Calendar Week 12-2023


More bank runs as we get to hear from the US Fed this week. Cash deposits in US banks headed out the door in droves as Treasury tried to shore up the banks with bailout funds and larger banks lent cash to the smaller banks. Even the massive European bank of Credit Suisse got squeezed too, which was the scariest news last week.


Issue has been, that banks have used client funds to generate a return that they can pay clients interest on their cash deposits by buying long dated bonds. This is usually a safe haven, however, as the US Fed jacked up rates rather quickly. Those bonds have decreased in value, generating a loss on bank balance sheets. This loss is crystalized when depositors ask for their cash back and the banks have to sell their bonds at a loss to generate the cash to refund clients.


So where will bonds go now then? This week the FOMC will give us a guide. However the market now expects one more rise of 0.25% this week and that is it. From there, it is tipped to be 0.75% lower at ear end.


Where will inflation be if that is the case? Will the battle to reduce inflation be lost in the attempt to save the US banks?


This peak (or terminal rate) in interest rates will give some relief to the banks. Will it be in time though, that is the unknown right now as panic is contagious and can spread wider and longer than one would usually expect.


Following that, is the looming recession that the higher rates will force the globally economy into. We are seeing that play out in commodity prices as the expected slowdown in global growth sends oil and copper prices lower.

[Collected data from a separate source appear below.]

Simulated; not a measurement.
{"formula": "CuCoO3", "space_group": "R-3", "property": "refractive index and optical absorption", "method": {"name": "r²SCAN+U by independent particles, moved to HSE06's gap, without excitons, local fields, phonons or spin–orbit coupling", "program": "dft", "known_error": "In our test on pyrite, in which so large a shift was set by d levels, this method put the edge of absorption over 1 eV too high."}, "notes": ["The onsets share the error of HSE06's gap. In our tests on nine magnetic oxides of copper, HSE06's gap was always wider than the measured one, by 1.4 eV on average.", "Coordinates of k are in the reciprocal axes of the conventional cell.", "The remaining notes are on the crystal's structure and ground state.", "r²SCAN binds monovalent Cu in oxides too weakly against divalent Cu and the metal, by about 0.1 eV for each Cu atom in our test against measurement. So it makes Cu₂O unstable against CuO and Cu, though the real one is stable.", "r²SCAN+U can choose the wrong magnetic order, or give one to a crystal that really has none."], "caution": "Some of these results are doubtful; see the notes after them.", "values": {"refractive_index_at_long_wavelengths": 3.18, "electronic_permittivity": 10.1, "refractive_index_at_589_nm": 4.15, "refractive_index_at_589_nm_by_polarisation": {"across c": 4.08, "along c": 4.29}, "birefringence_at_long_wavelengths": 0.087, "birefringence_at_589_nm": 0.209, "abbe_number": null, "onset_of_direct_absorption_at_1_per_μm_eV": 2.31, "onset_above_band_gap_eV": 0.19, "onset_of_direct_absorption_at_10_per_μm_eV": 2.37, "direct_absorption_at_589_nm_per_μm": 0, "efficiency_of_an_ideal_solar_cell_0.5_μm_thick_by_direct_absorption_percent": 14.6}, "structure": {"cell": {"a": 4.849, "c": 13.228}, "sites": [["Cu", "6c", 0, 0, 0.1468], ["Co", "6c", 0, 0, 0.3441], ["O", "18f", 0.0096, 0.3091, 0.253]], "relaxed_in": "r²SCAN+U (U = 2.3 eV on Co)", "starting_structure": "a calculated one from the Open Quantum Materials Database"}, "ground_state": {"method": "r²SCAN+U", "program": "dft", "energy_above_hull_meV_per_atom": 40, "magnetic_order": "antiferromagnetic"}, "notes_on_the_results": {"notes": ["The shift to HSE06's gap, of 1.22 eV, is probably set by d or f levels. It would then be false for the other transitions, and this spectrum far from the real one.", "Every transition is moved up by 1.22 eV, which makes the least direct gap 2.31 eV, as in HSE06. The band gap in HSE06 is 2.13 eV, and without phonons nothing is absorbed between the two.", "The transition across r²SCAN+U's least direct gap, at a point near k = (0.47, −0.18, 0.09), is weak: its Kane energy 2|p|²/m is 0.06 eV, as a mean over polarisations (0.07 across c and 0.03 along c). No transition at that point up to 3.0 eV higher has a mean Kane energy of 1 eV. But absorption is strong just above that gap, so the transition across the least direct gap doesn't describe the edge.", "Up to 9 eV, the mean ε₂, smoothed by 0.1 eV, has peaks of 23 at 2.6 eV and 10 at 4.5 eV.", "The mean index rises by 1.5226 from 656 to 486 nm, for an Abbe number of 2.1, which doesn't count, since the crystal absorbs at or near those wavelengths.", "Sunlight (AM1.5G) offers 12.0 mA/cm² above the band gap of 2.13 eV, of which a film 500 nm thick on a mirror, with no reflection at its front, absorbs 8.7 by direct transitions. With only the radiative loss of a perfect absorber with that gap, a film's efficiency would be 14.6%. That is as uncertain as the absorption near the edge.", "The shift exceeds the gap that it corrects, so the strength of the absorption near the edge is uncertain. Where that absorption is strong, the index is uncertain too, even at long wavelengths. In a magnet one shift for all transitions is crude, and those within an ion's own shell, which colour many such crystals, are missing.", "If this gap lies between the filled and the empty d levels of Co, HSE06 may overstate it, since in pyrite it sets such levels over 1 eV farther apart than GW does (Zhang and Jiang, 2021, Front. Chem. 9, 747972). The onsets would then be too high, and the index too low.", "The remaining notes are on the crystal's structure and ground state.", "One compound that might be among its lowest competing phases, Cu₅Co₁₉O₃₂ (structure by analogy, space group R3m, with 56 atoms in its primitive cell), went uncalculated, so the energy above the hull may be too low.", "The crystal has moments on Cu, which has no U, and in our tests on such compounds the gap in r²SCAN+U was typically a third of HSE06's."]}, "run_times": {"this_property": ["HSE06 single point with band energies (10 atoms, 98 k-points, bands at 5 k-points, spin-polarised): 42 s on 16 vCPUs (AMD EPYC).", "r²SCAN+U single point with independent-particle optics (10 atoms, 432 k-points, 88 bands, k·p interpolation between the k-points, spin-polarised): 2.1 min on 4 vCPUs (AMD EPYC).", "r²SCAN+U single point with independent-particle optics (10 atoms, 432 k-points, 1 k-point for the optics, 23 empty bands, spin-polarised): 2.3 min on 4 vCPUs (AMD EPYC).", "Together these used 29 vCPU-minutes."]}}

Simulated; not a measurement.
{"formula": "ZnNi9O10", "space_group": "P-1", "property": "orbital make-up of the electronic states", "method": {"name": "r²SCAN+U (U = 2.4 eV on Ni), with Löwdin's projections of the states", "program": "our DFT code", "known_error": "In our tests on eleven compounds of Cr to Ni, VASP's U, which acts on other orbitals than our DFT code's, gave the d states 1 to 9 points more of the valence edge, in one made the lowest empty state another band's, and moved the d states' centre up by up to 0.4 eV and the anion's p down by up to 0.6 in the five where those were compared, while another choice of orbitals often changes a share by 10 to 60% of itself."}, "notes": ["Our DFT code projects the states on free atoms' orbitals, made orthogonal by Löwdin's method, and our own script averages over energy, so counts and shares are approximate.", "A shell's centre is the mean energy of the middle 80% of its filled states, over all its element's atoms, and its marks are the means around their 10% and 90% points. Its count includes its share of the bonds, so a formally empty shell has one too.", "What a shell has below the lowest energy that is counted, as in the 2s bands of N, O and F, is left out, so its count can be short.", "In our tests against measurement (in arXiv:1505.05245 and arXiv:2007.11150), r²SCAN put the d states of Zn and Cd 1.6 to 3.2 eV too high.", "Energies are from the valence-band top, and states are counted down to −12 eV, or −17 for Zn 3d. A shell may have gaps between its marks, so its centre is a mean and needn't be a level. Weight in a distant band can pull a mark far out, and the centre too.", "The U lowers the filled states of the shell that it acts on and raises the empty ones, so these figures depend on its size.", "The shares of the highest filled and the lowest empty state are means over any states that are degenerate with them. Those within 0.3 eV can differ, since a flatter band nearby can outweigh that state.", "The rest of the states lies in shells that aren't named, such as most elements' outer s, or in no orbital, as between the atoms. At the lowest empty state it is so large that the named shells are a poor description. Most metals' empty p shells aren't projected on, so their neighbours' counts and shares take in part of that weight.", "The remaining notes are on the crystal's structure and ground state.", "In our tests on oxides of divalent Mn or Ni, the gap in r²SCAN with a U was mostly too narrow, by up to 1.8 eV.", "r²SCAN+U can choose the wrong magnetic order, or give one to a crystal that really has none."], "values": {"filled_shells": {"Zn 3d": {"electrons_per_atom": 9.9, "centre_eV": -4.83, "lower_mark_eV": -6.0, "upper_mark_eV": -2.7}, "Ni 3d": {"electrons_per_atom": 8.2, "centre_eV": -2.79, "lower_mark_eV": -5.5, "upper_mark_eV": -1.1}, "O 2p": {"electrons_per_atom": 5.3, "centre_eV": -3.33, "lower_mark_eV": -6.1, "upper_mark_eV": -0.7}}, "shares_within_0.3_eV_of_the_valence_band_top_percent": {"O 2p": 66, "Ni 3d": 26, "Zn 3d": 6, "the rest": 2}, "shares_within_0.3_eV_of_the_conduction_band_bottom_percent": {"Ni 3d": 75, "O 2p": 4, "the rest": 20}, "shares_of_the_highest_filled_state_percent": {"O 2p": 68, "Ni 3d": 23, "Zn 3d": 7, "the rest": 2}, "shares_of_the_lowest_empty_state_percent": {"O 2p": 1, "Ni 3d": 1, "the rest": 99}}, "structure": {"cell": {"a": 5.135, "b": 5.924, "c": 6.625, "alpha": 77.18, "beta": 75.09, "gamma": 73.28}, "sites": [["Zn", "1a", 0, 0, 0], ["Ni", "1c", 0, 0.5, 0], ["Ni", "2i", 0.2005, 0.3002, 0.5996], ["Ni", "2i", 0.2005, 0.7995, 0.6001], ["Ni", "2i", 0.3989, 0.6, 0.2005], ["Ni", "2i", 0.3997, 0.1002, 0.2005], ["O", "1f", 0.5, 0, 0.5], ["O", "1h", 0.5, 0.5, 0.5], ["O", "2i", 0.0997, 0.4003, 0.2999], ["O", "2i", 0.1004, 0.8993, 0.3023], ["O", "2i", 0.3017, 0.6982, 0.8987], ["O", "2i", 0.3025, 0.2012, 0.8994]], "relaxed_in": "r²SCAN+U (U = 2.4 eV on Ni)", "starting_structure": "a calculated one from the Materials Project"}, "ground_state": {"method": "r²SCAN+U", "program": "our DFT code", "energy_above_hull_meV_per_atom": 13, "magnetic_order": "antiferromagnetic"}, "run_times": {"this_property": ["Our DFT code, r²SCAN+U single point with density of states (40 atoms, 60 k-points, 540-point k-mesh for the density of states, spin-polarised): 8.7 min on 16 vCPUs (AMD EPYC)."]}}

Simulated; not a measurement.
{"formula": "KMoTeO6", "space_group": "P-31c", "property": "effective masses", "method": {"name": "r²SCAN without spin–orbit coupling or phonons, as the bare bands' conductivity masses, averaged over each edge's carriers at 300 K", "program": "The DFT code and BoltzTraP2 26.3.1", "known_error": "We have no test on magnets, whose masses depend strongly on the functional."}, "notes": ["A carrier's mass is the harmonic mean over directions.", "The distance to the next band is the least at one k-point, among the states within 0.1 eV of the edge.", "The masses are averaged over magnetic domains.", "Spin–orbit coupling on its heavy atoms can change the masses markedly.", "The moments are held in their order, which a real crystal may have lost at 300 K. Another order, even of nearly the same energy, can halve or double a heavy mass.", "Values are capped at 50 mₑ. A heavier mass is only rough, and the interpolation's noise can make it far too light.", "The remaining notes are on the crystal's structure and ground state.", "r²SCAN can choose the wrong magnetic order, or give one to a crystal that really has none."], "caution": "Some of these results are doubtful; see the notes after them.", "values": {"electron_mass_mₑ": 1.7, "electron_masses_by_direction_mₑ": {"in the ab plane": 1.2, "along c": "over 50"}, "electron_density_of_states_mass_mₑ": 3.0, "effective_density_of_conduction_states_at_300_K_per_cm3": 1.3e+20, "distance_to_the_next_conduction_band_of_its_spin_eV": 0.0, "hole_mass_mₑ": 2.3, "hole_masses_by_direction_mₑ": {"in the ab plane": 1.5, "along c": "over 50"}, "hole_density_of_states_mass_mₑ": 5.3, "effective_density_of_valence_states_at_300_K_per_cm3": 3e+20, "distance_to_the_next_valence_band_of_its_spin_eV": 0.0}, "structure": {"cell": {"a": 5.306, "c": 11.668}, "sites": [["K", "2b", 0, 0, 0], ["Mo", "2c", "1/3", "2/3", 0.25], ["Te", "2d", "2/3", "1/3", 0.25], ["O", "12i", 0.0012, 0.4056, 0.6549]], "relaxed_in": "r²SCAN", "starting_structure": "a calculated one from the Alexandria database"}, "ground_state": {"method": "r²SCAN", "program": "dft", "energy_above_hull_meV_per_atom": 92, "magnetic_order": "antiferromagnetic", "kind_of_order_is_decided_in_this_method": false}, "notes_on_the_results": {"notes": ["Electrons: 1.16 mₑ in the ab plane and 260 along c, with a harmonic mean of 1.73. Their density-of-states mass, with all bands and valleys, is 3.04 mₑ. At the edge's own wavevector, the next band of its spin lies 0.02 eV higher. Among the states within 0.1 eV of the edge, that vertical distance falls to zero.", "Holes: 1.53 mₑ in the ab plane and 2600 along c, with a harmonic mean of 2.30. Their density-of-states mass, with all bands and valleys, is 5.27 mₑ. At the edge's own wavevector, the next band of its spin lies 0.01 eV lower. Among the states within 0.1 eV of the edge, that vertical distance falls to zero.", "The gap of these bands, 0.60 eV, is well under HSE06's, 1.80, so their edges may be other states than the real ones, or have other shapes.", "The magnetic cell is twice as large as the crystal's primitive cell. That folds the bands, so the next band can be the same one, brought from another wavevector.", "The remaining notes are on the crystal's structure and ground state.", "The magnetic order is undecided, since the states that were compared may fill their orbitals differently.", "In its magnetic order, a distortion shifts atoms by up to 0.02 Å, which is averaged out in the structure that is given.", "Without a U, the gap in r²SCAN of a compound with moments on an open d shell can be several times too narrow."]}, "run_times": {"this_property": ["r²SCAN single point with band energies, 5 runs (36 atoms, 64 k-points, spin-polarised): from 2.5 min (bands at 61 k-points) to 5.2 min (bands at 262 k-points) on 16 vCPUs, summing to 19 min.", "BoltzTraP2, band interpolation and Boltzmann transport (36 atoms, 8 bands, 579 irreducible k-points): 7 s on 4 vCPUs (AMD EPYC).", "Together these used 5.2 vCPU-hours."]}}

For this week will see heightened volatility as investors look for the safety of gold and sovereign bonds. I expect Australian and New Zealand bonds to also do well as a safe haven, considering the sound structure of our banking system.


Fun times.


Currency Guidance


USD – From a technical view, the uptrend is broken. But I do not see a downtrend established just yet. Fundamentally it is tough to see too, I suspect this week will be very choppy as the flight out of US dollars is offset with the safe haven flow into US Treasuries.


AUD – Still in a downtrend and 0.67 proving a tough ceiling for the Aussie. As mentioned above, there could be inflows to AUD as a safe haven, and that would be the only reason to buy it. Interest rate differential we are well behind others and with global growth shrinking the value of commodities, the outlook for Australia does not warrant our currency to be any higher than it is.


EUR – Smashed on Credit Suisse, and rightly so, but then rallied on the bail out. Expect more froth this week too. Just cannot see a direction here.


GBP – Similar to Australia, the Gilts (which are 0.4% higher than Australia) will benefit from the US exodus, and maybe more so. Technically it is ranging between 1.19 and 1.24, and it seems to be heading back across that now.


JPY – The BOJ will be concerned with the strength of the Yen now. They have long held that they need a weaker currency and are active in pursing that end. But the market forces are stronger as protection is the order of the day. Last week I suggested trading the Yen against weaker currencies. I stand by that this week too.